**Exercise aim**
Return verbatim every line from the first line of the data below to the line that contains "Hf 5.786 5.258 14.731", inclusive, and no further.

Source records
Relaxed structures: LaTiO3

In LaTiO3, every Ti atom was replaced by Al, Sc or Fe. Each began in the structure of LaTiO3, and the atoms and the lattice relaxed within its symmetry.

LaTiO3 (Pm-3m), unstable to distortion according to a learned potential, relaxed in PBEsol (VASP):
{"group": "Pm-3m", "cell": {"a": 3.907}, "sites": [["La", "1a", 0, 0, 0], ["O", "3c", 0, 0.5, 0.5], ["Ti", "1b", 0.5, 0.5, 0.5]]}

LaScO3 (Pm-3m), unstable to distortion according to a learned potential, relaxed in PBEsol (VASP):
{"group": "Pm-3m", "cell": {"a": 4.029}, "sites": [["La", "1a", 0, 0, 0], ["O", "3c", 0, 0.5, 0.5], ["Sc", "1b", 0.5, 0.5, 0.5]]}

LaAlO3 (Pm-3m), held on the lattice of LaTiO3, relaxed in PBEsol (VASP):
{"group": "Pm-3m", "cell": {"a": 3.907}, "sites": [["Al", "1b", 0.5, 0.5, 0.5], ["La", "1a", 0, 0, 0], ["O", "3c", 0, 0.5, 0.5]]}

LaAlO3 (Pm-3m), held on the lattice of LaTiO3, relaxed in r2SCAN (VASP):
{"group": "Pm-3m", "cell": {"a": 3.936}, "sites": [["Al", "1b", 0.5, 0.5, 0.5], ["La", "1a", 0, 0, 0], ["O", "3c", 0, 0.5, 0.5]]}

Relaxed surfaces of HfY2O5 (C2/c)

Miller indices refer to the conventional cell with roughly a = 11.7 Å, b = 5.2 Å, c = 7.3 Å, beta = 108.3°. A slab's termination, or an adsorbate's site, needn't be the most stable one. Unless it was free, the lattice is the bulk crystal's, which may come from another functional.

A (310) slab (8 Hf, 40 O and 16 Y atoms), relaxed in r2SCAN with the first 26 atoms held:
64
Lattice="7.4513 0 0 2.0601 9.7359 0 0 0 26.4603" pbc="T T F"
O 2.257 9.713 11.191
O 6.233 2.745 11.449
Y 4.113 3.848 11.625
Y 5.793 7.107 11.605
Hf 2.06 0.779 11.729
Hf 5.786 0.779 11.729
Y 2.067 7.447 11.833
Y 7.839 4.188 11.853
O 7.398 8.55 12.01
O 3.923 1.582 12.267
O 4.316 8.53 12.479
O 5.59 5.197 12.609
O 2.508 4.77 12.806
O 1.612 1.267 13.654
O 5.982 0.84 13.851
O 1.864 7.244 13.981
O 7.649 4.455 14.193
O 6.233 7.223 14.451
Y 3.733 1.849 14.607
Y 4.113 8.326 14.627
Hf 2.06 5.258 14.731
Hf 5.786 5.258 14.731
Y 7.458 2.189 14.835
Y 7.839 8.666 14.855
O 5.338 3.292 15.012
O 3.923 6.06 15.269
O 3.96 1.693 7.663
O 6.154 5.002 8.137
O 3.644 7.826 8.103
O 7.763 1.822 8.151
O 8.055 8.065 8.168
O 2.005 5.2 8.409
Y 5.72 2.671 8.518
Y 6.079 9.313 8.492
Y 2.282 2.727 8.722
Hf 7.697 6.19 8.726
Hf 4.138 6.054 8.831
Y 2.326 9.492 8.839
O 5.865 7.203 9.431
O 4.132 3.877 9.484
O 2.416 0.416 9.711
O 5.531 0.672 9.663
O 3.692 6.33 10.727
O 7.943 6.07 10.768
O 1.786 2.752 10.945
O 2.334 3.286 15.516
O 2.488 9.443 15.733
O 5.688 9.703 15.692
O 1.705 5.621 16.749
O 6.04 5.366 16.798
O 7.439 2.161 16.977
O 7.767 8.57 17.029
Y 3.854 6.281 17.621
Hf 9.494 9.719 17.629
Y 1.838 3.31 17.738
Hf 5.934 9.583 17.734
Y 5.851 3.366 17.943
Y 7.553 6.46 17.968
O 2.115 0.838 18.051
O 5.418 1.036 18.324
O 3.809 4.215 18.31
O 5.576 7.708 18.292
O 2.536 7.947 18.357
O 7.612 4.344 18.798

**Reply to the exercise**
Relaxed structures: LaTiO3

In LaTiO3, every Ti atom was replaced by Al, Sc or Fe. Each began in the structure of LaTiO3, and the atoms and the lattice relaxed within its symmetry.

LaTiO3 (Pm-3m), unstable to distortion according to a learned potential, relaxed in PBEsol (VASP):
{"group": "Pm-3m", "cell": {"a": 3.907}, "sites": [["La", "1a", 0, 0, 0], ["O", "3c", 0, 0.5, 0.5], ["Ti", "1b", 0.5, 0.5, 0.5]]}

LaScO3 (Pm-3m), unstable to distortion according to a learned potential, relaxed in PBEsol (VASP):
{"group": "Pm-3m", "cell": {"a": 4.029}, "sites": [["La", "1a", 0, 0, 0], ["O", "3c", 0, 0.5, 0.5], ["Sc", "1b", 0.5, 0.5, 0.5]]}

LaAlO3 (Pm-3m), held on the lattice of LaTiO3, relaxed in PBEsol (VASP):
{"group": "Pm-3m", "cell": {"a": 3.907}, "sites": [["Al", "1b", 0.5, 0.5, 0.5], ["La", "1a", 0, 0, 0], ["O", "3c", 0, 0.5, 0.5]]}

LaAlO3 (Pm-3m), held on the lattice of LaTiO3, relaxed in r2SCAN (VASP):
{"group": "Pm-3m", "cell": {"a": 3.936}, "sites": [["Al", "1b", 0.5, 0.5, 0.5], ["La", "1a", 0, 0, 0], ["O", "3c", 0, 0.5, 0.5]]}

Relaxed surfaces of HfY2O5 (C2/c)

Miller indices refer to the conventional cell with roughly a = 11.7 Å, b = 5.2 Å, c = 7.3 Å, beta = 108.3°. A slab's termination, or an adsorbate's site, needn't be the most stable one. Unless it was free, the lattice is the bulk crystal's, which may come from another functional.

A (310) slab (8 Hf, 40 O and 16 Y atoms), relaxed in r2SCAN with the first 26 atoms held:
64
Lattice="7.4513 0 0 2.0601 9.7359 0 0 0 26.4603" pbc="T T F"
O 2.257 9.713 11.191
O 6.233 2.745 11.449
Y 4.113 3.848 11.625
Y 5.793 7.107 11.605
Hf 2.06 0.779 11.729
Hf 5.786 0.779 11.729
Y 2.067 7.447 11.833
Y 7.839 4.188 11.853
O 7.398 8.55 12.01
O 3.923 1.582 12.267
O 4.316 8.53 12.479
O 5.59 5.197 12.609
O 2.508 4.77 12.806
O 1.612 1.267 13.654
O 5.982 0.84 13.851
O 1.864 7.244 13.981
O 7.649 4.455 14.193
O 6.233 7.223 14.451
Y 3.733 1.849 14.607
Y 4.113 8.326 14.627
Hf 2.06 5.258 14.731
Hf 5.786 5.258 14.731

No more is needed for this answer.